Your task: A full and exact copy of the listing that follows is needed.

Dataset extract:
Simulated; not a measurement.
{"formula": "WPd9Zn2", "space_group": "P4/mmm", "property": "plasma frequency and Fermi velocity", "method": {"name": "r²SCAN", "program": "The DFT code and BoltzTraP2 26.3.1", "known_error": "In our tests on 28 metals, its plasma frequencies missed the measured ones by 13% in the median and were mostly too high, most of all in the magnets Fe and FeSn, at 1.7 and 2.6 times the measured."}, "notes": ["BoltzTraP2 interpolated the bands from 1836 irreducible k-points. The sums over the Fermi surface are at 300 K, without spin–orbit coupling. The plasma frequency is Drude's, unscreened. All electrons are taken to have one mean free path λ, which isn't calculated. Correlations that make electrons heavier are left out."], "values": {"plasma_frequency_eV": 3.24, "rms_fermi_velocity_1e5_m_per_s": 3.13, "resistivity_times_mean_free_path_1e-16_ohm_m2": 17.5, "lowest_plasma_frequency_eV": 2.24, "highest_plasma_frequency_eV": 3.64, "resistivity_times_mean_free_path_along_best_axis_1e-16_ohm_m2": 15.2, "resistivity_times_mean_free_path_along_worst_axis_1e-16_ohm_m2": 25.0}, "structure": {"cell": {"a": 3.879, "c": 11.692}, "sites": [["W", "1a", 0, 0, 0], ["Pd", "1c", 0.5, 0.5, 0], ["Pd", "2e", 0, 0.5, 0.5], ["Pd", "2h", 0.5, 0.5, 0.3303], ["Pd", "4i", 0, 0.5, 0.1618], ["Zn", "2g", 0, 0, 0.3405]], "relaxed_in": "r²SCAN", "starting_structure": "a calculated one from the Alexandria database"}, "ground_state": {"method": "r²SCAN", "program": "dft", "energy_above_hull_meV_per_atom": 35, "magnetic_order": "none"}, "notes_on_the_results": {"notes": ["The plasma frequency is 3.64 eV in the ab plane and 2.24 along c, with a root mean square of 3.24. On their own k-mesh, these sums have 0.60 states per eV and atom at the Fermi level.", "The resistivity times λ is 15.2 × 10⁻¹⁶ Ω m² in the ab plane and 25.0 along c, with a harmonic mean of 17.5."]}, "run_times": {"this_property": ["r²SCAN single point with band energies (12 atoms, 256 k-points, bands at 56 k-points): 19 s on 4 vCPUs (AMD EPYC).", "r²SCAN single point with band energies, 10 runs (12 atoms, 256 k-points): from 10 s (bands at 300 k-points) to 28 s (bands at 612 k-points) on 16 vCPUs (AMD EPYC), summing to 3.3 min.", "BoltzTraP2, band interpolation and Boltzmann transport, 5 runs (12 atoms, 10 bands): from 5 s (56 irreducible k-points) to 24 s (1,836 irreducible k-points) on 4 vCPUs (Intel Xeon), summing to 46 s.", "Together these used 57 vCPU-minutes."]}}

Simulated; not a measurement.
{"formula": "AgZn3GaS5", "space_group": "P1", "property": "band gap", "method": {"name": "HSE06, without phonons or spin–orbit coupling, but for the values that name the coupling", "program": "dft", "known_error": "In our tests on 80 compounds of Cu or Ag, HSE06 missed the measured gap by 0.35 eV on average, and was usually too narrow."}, "structure": {"cell": {"a": 6.339, "b": 6.667, "c": 10.193, "alpha": 70.97, "beta": 90, "gamma": 89.96}, "sites": [["Ag", "1a", 0, 0, 0], ["Ag", "1a", 0.4981, 0.1329, 0.4015], ["Zn", "1a", 0.0056, 0.7866, 0.407], ["Zn", "1a", 0.0064, 0.4077, 0.1982], ["Zn", "1a", 0.497, 0.3434, 0.9973], ["Zn", "1a", 0.5087, 0.9243, 0.8072], ["Zn", "1a", 0.512, 0.5241, 0.6027], ["Zn", "1a", 1.0029, 0.596, 0.8029], ["Ga", "1a", 0.0052, 0.1915, 0.6002], ["Ga", "1a", 0.5057, 0.7268, 0.2027], ["S", "1a", 0.1007, 0.1283, 0.4016], ["S", "1a", 0.1356, 0.5154, 0.6051], ["S", "1a", 0.1349, 0.3567, 1.0011], ["S", "1a", 0.1393, 0.9303, 0.784], ["S", "1a", 0.1457, 0.7206, 0.2161], ["S", "1a", 0.6025, 0.9985, 0.0085], ["S", "1a", 0.6338, 0.6, 0.7976], ["S", "1a", 0.6369, 0.7737, 0.4], ["S", "1a", 0.6377, 0.4181, 0.1877], ["S", "1a", 0.6456, 0.1926, 0.6179]], "relaxed_in": "r²SCAN", "starting_structure": "a calculated one from the Materials Project"}, "values": {"band_gap_eV": 2.86, "gap_type": "direct", "valence_top_at": "Γ", "conduction_bottom_at": "Γ", "least_direct_gap_eV": 2.86, "band_gap_with_spin_orbit_eV": 2.86}, "ground_state": {"method": "r²SCAN", "program": "dft", "energy_above_hull_meV_per_atom": 13, "band_gap_eV": 2.17, "magnetic_order": "none"}, "notes_on_the_results": {"notes": ["Spin–orbit coupling doesn't change the gap in r²SCAN on this structure, and so is taken not to change HSE06's."]}, "run_times": {"this_property": ["HSE06 single point (20 atoms, 24 k-points): 31 s on 16 vCPUs (AMD EPYC).", "r²SCAN+SOC single point with band energies (20 atoms, 24 k-points, with a search for the band edges over many further k-points): 2.1 min on 16 vCPUs (AMD EPYC).", "Together these used 42 vCPU-minutes.", "Of these, the runs added for a study of the band edges with spin–orbit coupling (methods run: r²SCAN+SOC) used 34 vCPU-minutes.", "A calculation may also rest on runs that weren't added for it."]}}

Answer box:
Simulated; not a measurement.
{"formula": "WPd9Zn2", "space_group": "P4/mmm", "property": "plasma frequency and Fermi velocity", "method": {"name": "r²SCAN", "program": "The DFT code and BoltzTraP2 26.3.1", "known_error": "In our tests on 28 metals, its plasma frequencies missed the measured ones by 13% in the median and were mostly too high, most of all in the magnets Fe and FeSn, at 1.7 and 2.6 times the measured."}, "notes": ["BoltzTraP2 interpolated the bands from 1836 irreducible k-points. The sums over the Fermi surface are at 300 K, without spin–orbit coupling. The plasma frequency is Drude's, unscreened. All electrons are taken to have one mean free path λ, which isn't calculated. Correlations that make electrons heavier are left out."], "values": {"plasma_frequency_eV": 3.24, "rms_fermi_velocity_1e5_m_per_s": 3.13, "resistivity_times_mean_free_path_1e-16_ohm_m2": 17.5, "lowest_plasma_frequency_eV": 2.24, "highest_plasma_frequency_eV": 3.64, "resistivity_times_mean_free_path_along_best_axis_1e-16_ohm_m2": 15.2, "resistivity_times_mean_free_path_along_worst_axis_1e-16_ohm_m2": 25.0}, "structure": {"cell": {"a": 3.879, "c": 11.692}, "sites": [["W", "1a", 0, 0, 0], ["Pd", "1c", 0.5, 0.5, 0], ["Pd", "2e", 0, 0.5, 0.5], ["Pd", "2h", 0.5, 0.5, 0.3303], ["Pd", "4i", 0, 0.5, 0.1618], ["Zn", "2g", 0, 0, 0.3405]], "relaxed_in": "r²SCAN", "starting_structure": "a calculated one from the Alexandria database"}, "ground_state": {"method": "r²SCAN", "program": "dft", "energy_above_hull_meV_per_atom": 35, "magnetic_order": "none"}, "notes_on_the_results": {"notes": ["The plasma frequency is 3.64 eV in the ab plane and 2.24 along c, with a root mean square of 3.24. On their own k-mesh, these sums have 0.60 states per eV and atom at the Fermi level.", "The resistivity times λ is 15.2 × 10⁻¹⁶ Ω m² in the ab plane and 25.0 along c, with a harmonic mean of 17.5."]}, "run_times": {"this_property": ["r²SCAN single point with band energies (12 atoms, 256 k-points, bands at 56 k-points): 19 s on 4 vCPUs (AMD EPYC).", "r²SCAN single point with band energies, 10 runs (12 atoms, 256 k-points): from 10 s (bands at 300 k-points) to 28 s (bands at 612 k-points) on 16 vCPUs (AMD EPYC), summing to 3.3 min.", "BoltzTraP2, band interpolation and Boltzmann transport, 5 runs (12 atoms, 10 bands): from 5 s (56 irreducible k-points) to 24 s (1,836 irreducible k-points) on 4 vCPUs (Intel Xeon), summing to 46 s.", "Together these used 57 vCPU-minutes."]}}

Simulated; not a measurement.
{"formula": "AgZn3GaS5", "space_group": "P1", "property": "band gap", "method": {"name": "HSE06, without phonons or spin–orbit coupling, but for the values that name the coupling", "program": "dft", "known_error": "In our tests on 80 compounds of Cu or Ag, HSE06 missed the measured gap by 0.35 eV on average, and was usually too narrow."}, "structure": {"cell": {"a": 6.339, "b": 6.667, "c": 10.193, "alpha": 70.97, "beta": 90, "gamma": 89.96}, "sites": [["Ag", "1a", 0, 0, 0], ["Ag", "1a", 0.4981, 0.1329, 0.4015], ["Zn", "1a", 0.0056, 0.7866, 0.407], ["Zn", "1a", 0.0064, 0.4077, 0.1982], ["Zn", "1a", 0.497, 0.3434, 0.9973], ["Zn", "1a", 0.5087, 0.9243, 0.8072], ["Zn", "1a", 0.512, 0.5241, 0.6027], ["Zn", "1a", 1.0029, 0.596, 0.8029], ["Ga", "1a", 0.0052, 0.1915, 0.6002], ["Ga", "1a", 0.5057, 0.7268, 0.2027], ["S", "1a", 0.1007, 0.1283, 0.4016], ["S", "1a", 0.1356, 0.5154, 0.6051], ["S", "1a", 0.1349, 0.3567, 1.0011], ["S", "1a", 0.1393, 0.9303, 0.784], ["S", "1a", 0.1457, 0.7206, 0.2161], ["S", "1a", 0.6025, 0.9985, 0.0085], ["S", "1a", 0.6338, 0.6, 0.7976], ["S", "1a", 0.6369, 0.7737, 0.4], ["S", "1a", 0.6377, 0.4181, 0.1877], ["S", "1a", 0.6456, 0.1926, 0.6179]], "relaxed_in": "r²SCAN", "starting_structure": "a calculated one from the Materials Project"}, "values": {"band_gap_eV": 2.86, "gap_type": "direct", "valence_top_at": "Γ", "conduction_bottom_at": "Γ", "least_direct_gap_eV": 2.86, "band_gap_with_spin_orbit_eV": 2.86}, "ground_state": {"method": "r²SCAN", "program": "dft", "energy_above_hull_meV_per_atom": 13, "band_gap_eV": 2.17, "magnetic_order": "none"}, "notes_on_the_results": {"notes": ["Spin–orbit coupling doesn't change the gap in r²SCAN on this structure, and so is taken not to change HSE06's."]}, "run_times": {"this_property": ["HSE06 single point (20 atoms, 24 k-points): 31 s on 16 vCPUs (AMD EPYC).", "r²SCAN+SOC single point with band energies (20 atoms, 24 k-points, with a search for the band edges over many further k-points): 2.1 min on 16 vCPUs (AMD EPYC).", "Together these used 42 vCPU-minutes.", "Of these, the runs added for a study of the band edges with spin–orbit coupling (methods run: r²SCAN+SOC) used 34 vCPU-minutes.", "A calculation may also rest on runs that weren't added for it."]}}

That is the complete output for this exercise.